How to Stop Running MDC Loads, Workflows and Threads

Valid for version 11.0.0+.

This article describes how to correctly terminate workflows or MDC loads. This may come useful when a load or workflow takes a long time, usually when loading a high number of records or running a complicated processing.

Stopping a Workflow

To stop a workflow:

  1. Navigate to the Admin Center, Running screen under the Workflows section.
  2. From the list of running instances, click the workflow Instance ID. A detail page of the workflow instance opens.
  3. Click Stop execution. The workflow will switch from RUNNING to STOPPING, and finally to the FINISHED_STOP state.

It is not possible to stop the workflow when it contains certain tasks, e.g., Run MDC Load, Run MDC Multi Load, Run DQD Processing.

It may take long to stop a workflow that calls components containing certain steps, e.g. Join, may take really long to get stopped.

Stopping an MDC Load

It is not possible to stop an MDC load operation by any means. This means that if a workflow contains the Run MDC Load task, it is not possible to stop the workflow either. The only way to stop it is to stop the server.

It is not possible to terminate a hanging MDC load or a workflow without stopping the server. An attempt to terminate the operation by killing the thread will make the whole JVM instance inoperable.

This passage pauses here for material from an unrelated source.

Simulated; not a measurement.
{"material": "Cu₃Au(111) on TiN(001) (rock salt structure)", "family": "metal films on conducting carbides and nitrides", "design": {"metal": "Cu3Au(111)", "substrate": "TiN(001)"}, "interface": "Cu₃Au(111) on TiN(001) (rock salt structure)", "metal_structure": "L1₂", "model": "A clean film on a clean face, at 0 K. It is strained to a common cell with at least six of its atoms to a layer, and never to a smaller one or a multiple of that, even where the two lattices match, so it usually meets the face at many different sites. The work of adhesion is the work to part them, or twice the metal's surface energy if that is less. The contact angle follows from it by the Young–Dupré equation.", "method": "r²SCAN+rVV10 with PAW at 450 eV, in the DFT code. The learned potential PET-MAD searched for the face's reconstruction and the film's placing, and DFT relaxed the lowest that it found, with the ceramic's lower half held and the film's outer layers rigid. There is no dipole correction. Each material's crystal and surface energy, and an insulator's band edges, were calculated once beforehand, and aren't among this design's timed runs.", "check_against_measurements": {"summary": "The work of adhesion was compared with published wetting, mostly read at second hand (Samsonov 1980, Xiao 1996, Nicholas 1998, Frage 2002, and others). Nearly all is of liquid drops, whose works were divided by 0.78, the median ratio of the liquids' measured tensions to the calculated surface energies. Only six pairs on these crystals were scored, too few for a verdict. Changes between Ag, Cu, Co and Ni on TiN were 0.89 J/m² off, against 1.68 for predicting none. The one change of substrate was 2.7 J/m² off, against a single doubtful angle for Co on ZrN, so the least change is supported only for a change of metal. On TiN and TiC, Ag, Cu, Co and Sn came out 0.5 to 1.2 J/m² too high. Pairs that reacted in the laboratory or were disputed were left out, though some are allowed here, such as Co on TiC. The angle was not scored, and the height is unchecked. Those six are all on the rock salt structure. Two that were found later, Cu on Mo₂C and Ag on Ti₂SnC, were missed by 0.1 and 0.2 J/m². The second was calculated to wet fully, so its value is just twice silver's surface energy. The other structures are unchecked, as are films of Sb, Bi and compounds.", "properties": {"work of adhesion": {"bar": "missed, with an error in a change of 1.30 J/m² where at most 0.45 was allowed, on 4 independent changes where 8 were needed", "least_change_taken_as_resolved": "1.5 J/m²"}}}, "known_limit": "The work to part is the strained film's, while the metal's surface energy is the unstrained one. The contact angle, the cap on the work of adhesion and any interface energy therefore mix the two, and may be biased where the strain changes the film's area by over 5%, as it does in this cell. The size of that bias wasn't calculated.", "warnings": ["The film is perfectly ordered, and none of its elements is let gather at a face. Its contact angle is only formal."], "work_of_adhesion_J_per_m2": 1.74, "work_to_part_J_per_m2": 1.74, "work_to_part_before_sides_relax_J_per_m2": 2.28, "work_to_part_by_PET_MAD_J_per_m2": 1.01, "given_back_as_sides_relax_J_per_m2": {"film": 0.12, "ceramic": 0.42}, "contact_angle_degrees": 86, "metal_surface_energy_J_per_m2": 1.63, "ceramic_surface_energy_mean_of_both_faces_J_per_m2": 1.86, "first_layer_above_highest_ceramic_atom_angstrom": 2.57, "first_layer_to_nearest_ceramic_atom": {"Au–Ti": {"least_angstrom": 2.78, "mean_angstrom": 2.87, "film_atoms": 6, "film_atoms_near_the_least": 6, "near_means_within_angstrom": 0.35}, "Au–N": {"least_angstrom": 2.81, "mean_angstrom": 2.96, "film_atoms": 6, "film_atoms_near_the_least": 5, "near_means_within_angstrom": 0.35}, "Cu–Ti": {"least_angstrom": 2.76, "mean_angstrom": 2.88, "film_atoms": 18, "film_atoms_near_the_least": 18, "near_means_within_angstrom": 0.35}, "Cu–N": {"least_angstrom": 2.1, "mean_angstrom": 2.89, "film_atoms": 18, "film_atoms_near_the_least": 3, "near_means_within_angstrom": 0.35}}, "in_the_top_angstrom_of_a_cell_of_the_bare_face": "1 N and 1 Ti", "area_angstrom2": 133.9, "film_principal_strains": [-0.0153, -0.0525], "angle_as_laid_between_film_shortest_in_plane_bond_and_face_shortest_repeat_degrees": 0.0, "k_mesh": [3, 2, 1], "crystals": ["Cu₃Au is indexed in Pm-3m, with a = 3.716 Å, as DFT relaxed it. It started from the Crystallography Open Database's entry 9013496, which PET-MAD relaxed first."], "structure_relaxed_by_PET_MAD": {"cell_angstrom": [[8.963, 0.0, 0.0], [0.0, 14.938, 0.0], [0.0, 0.0, 26.692]], "elements": ["Ti", "Ti", "Ti", "Ti", "Ti", "Ti", "Ti", "Ti", "Ti", "Ti", "Ti", "Ti", "Ti", "Ti", "Ti", "N", "N", "N", "N", "N", "N", "N", "N", "N", "N", "N", "N", "N", "N", "N", "Ti", "Ti", "Ti", "Ti", "Ti", "Ti", "Ti", "Ti", "Ti", "Ti", "Ti", "Ti", "Ti", "Ti", "Ti", "N", "N", "N", "N", "N", "N", "N", "N", "N", "N", "N", "N", "N", "N", "N", "Ti", "Ti", "Ti", "Ti", "Ti", "Ti", "Ti", "Ti", "Ti", "Ti", "Ti", "Ti", "Ti", "Ti", "Ti", "N", "N", "N", "N", "N", "N", "N", "N", "N", "N", "N", "N", "N", "N", "N", "Ti", "Ti", "Ti", "Ti", "Ti", "Ti", "Ti", "Ti", "Ti", "Ti", "Ti", "Ti", "Ti", "Ti", "Ti", "N", "N", "N", "N", "N", "N", "N", "N", "N", "N", "N", "N", "N", "N", "N", "Cu", "Cu", "Cu", "Cu", "Cu", "Cu", "Cu", "Cu", "Cu", "Cu", "Cu", "Cu", "Cu", "Cu", "Cu", "Cu", "Cu", "Cu", "Au", "Au", "Au", "Au", "Au", "Au", "Cu", "Cu", "Cu", "Cu", "Cu", "Cu", "Cu", "Cu", "Cu", "Cu", "Cu", "Cu", "Cu", "Cu", "Cu", "Cu", "Cu", "Cu", "Au", "Au", "Au", "Au", "Au", "Au", "Cu", "Cu", "Cu", "Cu", "Cu", "Cu", "Cu", "Cu", "Cu", "Cu", "Cu", "Cu", "Cu", "Cu", "Cu", "Cu", "Cu", "Cu", "Au", "Au", "Au", "Au", "Au", "Au", "Cu", "Cu", "Cu", "Cu", "Cu", "Cu", "Cu", "Cu", "Cu", "Cu", "Cu", "Cu", "Cu", "Cu", "Cu", "Cu", "Cu", "Cu", "Au", "Au", "Au", "Au", "Au", "Au"], "positions_angstrom": [[1.494, 1.493, 5.66], [1.494, 4.481, 5.66], [1.494, 7.469, 5.66], [1.494, 10.456, 5.66], [1.494, 13.444, 5.66], [4.481, 1.493, 5.66], [4.481, 4.481, 5.66], [4.481, 7.469, 5.66], [4.481, 10.456, 5.66], [4.481, 13.444, 5.66], [7.469, 1.493, 5.66], [7.469, 4.481, 5.66], [7.469, 7.469, 5.66], [7.469, 10.456, 5.66], [7.469, 13.444, 5.66], [8.963, 2.987, 5.5], [8.963, 5.975, 5.5], [8.963, 8.963, 5.5], [8.963, 11.95, 5.5], [8.963, 14.938, 5.5], [2.987, 2.987, 5.5], [2.987, 5.975, 5.5], [2.987, 8.963, 5.5], [2.987, 11.95, 5.5], [2.987, 14.938, 5.5], [5.975, 2.987, 5.5], [5.975, 5.975, 5.5], [5.975, 8.963, 5.5], [5.975, 11.95, 5.5], [5.975, 14.938, 5.5], [0.0, 0.0, 7.657], [0.0, 2.988, 7.657], [0.0, 5.975, 7.657], [0.0, 8.963, 7.657], [0.0, 11.95, 7.657], [2.988, 0.0, 7.657], [2.988, 2.988, 7.657], [2.988, 5.975, 7.657], [2.988, 8.963, 7.657], [2.988, 11.95, 7.657], [5.975, 0.0, 7.657], [5.975, 2.988, 7.657], [5.975, 5.975, 7.657], [5.975, 8.963, 7.657], [5.975, 11.95, 7.657], [1.494, 1.494, 7.657], [1.494, 4.481, 7.657], [1.494, 7.469, 7.657], [1.494, 10.457, 7.657], [1.494, 13.444, 7.657], [4.481, 1.494, 7.657], [4.481, 4.481, 7.657], [4.481, 7.469, 7.657], [4.481, 10.457, 7.657], [4.481, 13.444, 7.657], [7.469, 1.494, 7.657], [7.469, 4.481, 7.657], [7.469, 7.469, 7.657], [7.469, 10.457, 7.657], [7.469, 13.444, 7.657], [1.502, 1.496, 9.775], [1.498, 4.483, 9.756], [1.497, 7.469, 9.759], [1.497, 10.46, 9.759], [1.498, 13.447, 9.756], [4.481, 1.496, 9.762], [4.482, 4.487, 9.765], [4.478, 7.474, 9.769], [4.478, 10.457, 9.769], [4.482, 13.443, 9.765], [7.474, 1.496, 9.758], [7.464, 4.48, 9.763], [7.46, 7.471, 9.757], [7.46, 10.458, 9.757], [7.464, 13.449, 9.763], [0.007, 2.988, 9.817], [-0.002, 5.976, 9.807], [0.002, 8.963, 9.809], [-0.002, 11.951, 9.807], [0.007, 0.001, 9.817], [2.991, 2.989, 9.814],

Killing a Process vs. Killing a Thread

Killing a Process

It is possible to kill operations that run as a separate process.

In Ataccama products, these are only operations started by Run DQC Process workflow task. If you start a plan or a component with this task, it will run in a separate JVM instance (separate process) and if it hangs up, you can kill the process.

Why Killing a Thread Does Not Terminate the Operation?

It is not possible to kill operations that run as threads.

The MDC loads and workflows run as a thread or several threads in a Java process. A workflow may be distributed among several threads, as well as one thread may be used for several operations. This means that killing a thread is likely to hang up the whole server and you will need to restart it anyways.